● **Quoted passage**
Download ZGGBAL + dependencies [TGZ] [ZIP] [TXT]

Purpose:
 ZGGBAL balances a pair of general complex matrices (A,B).  This
 involves, first, permuting A and B by similarity transformations to
 isolate eigenvalues in the first 1 to ILO$-$1 and last IHI+1 to N
 elements on the diagonal; and second, applying a diagonal similarity
 transformation to rows and columns ILO to IHI to make the rows
 and columns as close in norm as possible. Both steps are optional.

 Balancing may reduce the 1-norm of the matrices, and improve the
 accuracy of the computed eigenvalues and/or eigenvectors in the
 generalized eigenvalue problem A*x = lambda*B*x.
Parameters
[in]JOB
          JOB is CHARACTER*1
          Specifies the operations to be performed on A and B:
          = 'N':  none:  simply set ILO = 1, IHI = N, LSCALE(I) = 1.0
                  and RSCALE(I) = 1.0 for i=1,...,N;
          = 'P':  permute only;
          = 'S':  scale only;
          = 'B':  both permute and scale.
[in]N
          N is INTEGER
          The order of the matrices A and B.  N >= 0.
[in,out]A
          A is COMPLEX*16 array, dimension (LDA,N)
          On entry, the input matrix A.
          On exit, A is overwritten by the balanced matrix.
          If JOB = 'N', A is not referenced.
[in]LDA
          LDA is INTEGER
          The leading dimension of the array A. LDA >= max(1,N).
[in,out]B
          B is COMPLEX*16 array, dimension (LDB,N)
          On entry, the input matrix B.
          On exit, B is overwritten by the balanced matrix.
          If JOB = 'N', B is not referenced.
[in]LDB
          LDB is INTEGER
          The leading dimension of the array B. LDB >= max(1,N).

● **Task statement**
Name every parameter that the ZGGBAL documentation above lists under "Parameters".

● **Data excerpts**
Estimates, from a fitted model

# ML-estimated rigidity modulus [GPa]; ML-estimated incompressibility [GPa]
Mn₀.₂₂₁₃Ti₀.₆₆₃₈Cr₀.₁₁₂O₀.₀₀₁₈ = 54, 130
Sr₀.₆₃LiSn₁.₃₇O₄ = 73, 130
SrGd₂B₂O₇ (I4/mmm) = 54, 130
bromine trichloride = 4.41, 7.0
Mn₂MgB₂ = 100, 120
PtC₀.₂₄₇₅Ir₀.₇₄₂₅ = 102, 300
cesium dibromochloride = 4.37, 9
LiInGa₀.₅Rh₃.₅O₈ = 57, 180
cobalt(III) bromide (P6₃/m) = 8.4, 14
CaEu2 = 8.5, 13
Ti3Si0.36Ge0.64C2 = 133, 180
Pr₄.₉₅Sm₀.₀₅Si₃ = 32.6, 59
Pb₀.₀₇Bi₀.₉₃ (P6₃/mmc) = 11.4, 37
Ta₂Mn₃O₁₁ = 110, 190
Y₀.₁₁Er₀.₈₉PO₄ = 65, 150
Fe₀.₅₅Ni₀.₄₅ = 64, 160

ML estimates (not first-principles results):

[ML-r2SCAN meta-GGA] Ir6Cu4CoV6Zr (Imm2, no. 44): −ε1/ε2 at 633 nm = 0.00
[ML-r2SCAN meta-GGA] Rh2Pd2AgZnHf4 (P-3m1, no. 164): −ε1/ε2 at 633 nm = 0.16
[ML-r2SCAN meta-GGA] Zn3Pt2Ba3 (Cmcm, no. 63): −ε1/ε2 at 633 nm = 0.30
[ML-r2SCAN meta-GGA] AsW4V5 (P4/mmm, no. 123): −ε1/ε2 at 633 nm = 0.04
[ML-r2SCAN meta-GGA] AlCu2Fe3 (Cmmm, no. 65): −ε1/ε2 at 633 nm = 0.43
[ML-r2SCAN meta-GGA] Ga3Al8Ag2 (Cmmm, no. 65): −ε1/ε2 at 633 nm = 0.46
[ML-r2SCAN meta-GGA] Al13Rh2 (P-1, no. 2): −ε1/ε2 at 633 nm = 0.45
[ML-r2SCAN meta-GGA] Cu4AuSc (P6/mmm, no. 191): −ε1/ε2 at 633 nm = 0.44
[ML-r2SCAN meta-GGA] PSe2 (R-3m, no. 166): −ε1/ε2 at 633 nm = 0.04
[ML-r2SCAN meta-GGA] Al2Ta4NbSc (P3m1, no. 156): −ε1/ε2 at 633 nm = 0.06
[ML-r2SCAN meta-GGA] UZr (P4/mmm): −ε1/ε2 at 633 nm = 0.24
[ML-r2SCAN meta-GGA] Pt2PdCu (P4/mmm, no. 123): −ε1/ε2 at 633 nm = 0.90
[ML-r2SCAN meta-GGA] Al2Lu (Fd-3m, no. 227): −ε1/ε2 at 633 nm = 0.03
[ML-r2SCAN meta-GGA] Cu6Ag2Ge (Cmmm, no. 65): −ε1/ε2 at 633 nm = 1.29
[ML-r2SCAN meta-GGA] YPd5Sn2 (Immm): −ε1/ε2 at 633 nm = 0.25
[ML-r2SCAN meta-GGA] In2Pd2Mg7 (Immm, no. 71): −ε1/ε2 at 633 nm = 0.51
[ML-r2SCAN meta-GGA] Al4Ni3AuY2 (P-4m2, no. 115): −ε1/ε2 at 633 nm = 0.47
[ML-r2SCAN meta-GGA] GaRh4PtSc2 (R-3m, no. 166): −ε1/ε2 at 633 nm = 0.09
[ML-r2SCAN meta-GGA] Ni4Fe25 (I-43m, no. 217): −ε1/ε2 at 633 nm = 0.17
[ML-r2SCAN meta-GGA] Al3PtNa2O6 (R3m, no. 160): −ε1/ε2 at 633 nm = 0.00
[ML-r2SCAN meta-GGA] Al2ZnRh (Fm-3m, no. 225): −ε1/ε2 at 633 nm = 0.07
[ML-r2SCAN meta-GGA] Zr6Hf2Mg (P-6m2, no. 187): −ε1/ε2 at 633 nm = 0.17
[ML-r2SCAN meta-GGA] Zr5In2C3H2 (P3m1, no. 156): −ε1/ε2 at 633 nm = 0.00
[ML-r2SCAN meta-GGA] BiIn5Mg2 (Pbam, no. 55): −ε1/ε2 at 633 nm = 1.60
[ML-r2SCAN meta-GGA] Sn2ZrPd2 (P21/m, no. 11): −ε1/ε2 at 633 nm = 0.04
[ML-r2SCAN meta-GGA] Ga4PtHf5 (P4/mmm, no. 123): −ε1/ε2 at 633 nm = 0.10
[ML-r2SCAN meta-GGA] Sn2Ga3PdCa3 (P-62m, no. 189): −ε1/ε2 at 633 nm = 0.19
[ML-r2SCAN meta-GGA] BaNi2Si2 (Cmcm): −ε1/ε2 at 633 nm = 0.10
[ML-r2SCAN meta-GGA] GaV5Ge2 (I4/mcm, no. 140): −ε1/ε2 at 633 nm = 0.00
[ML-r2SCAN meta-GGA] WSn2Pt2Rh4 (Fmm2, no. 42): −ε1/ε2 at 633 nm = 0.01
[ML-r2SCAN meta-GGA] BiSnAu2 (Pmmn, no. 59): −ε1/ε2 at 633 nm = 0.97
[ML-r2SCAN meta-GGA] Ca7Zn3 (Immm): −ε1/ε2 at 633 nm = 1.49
* * *
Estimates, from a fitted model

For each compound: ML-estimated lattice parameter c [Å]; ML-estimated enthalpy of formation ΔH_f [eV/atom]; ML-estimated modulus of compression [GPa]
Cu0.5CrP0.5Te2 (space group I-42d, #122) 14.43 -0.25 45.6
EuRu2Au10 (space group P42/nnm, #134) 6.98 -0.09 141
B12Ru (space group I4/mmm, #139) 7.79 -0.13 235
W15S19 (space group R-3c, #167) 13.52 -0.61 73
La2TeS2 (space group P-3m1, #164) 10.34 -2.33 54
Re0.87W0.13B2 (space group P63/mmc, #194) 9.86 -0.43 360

● **Exercise answer**
JOB, N, A, LDA, B, LDB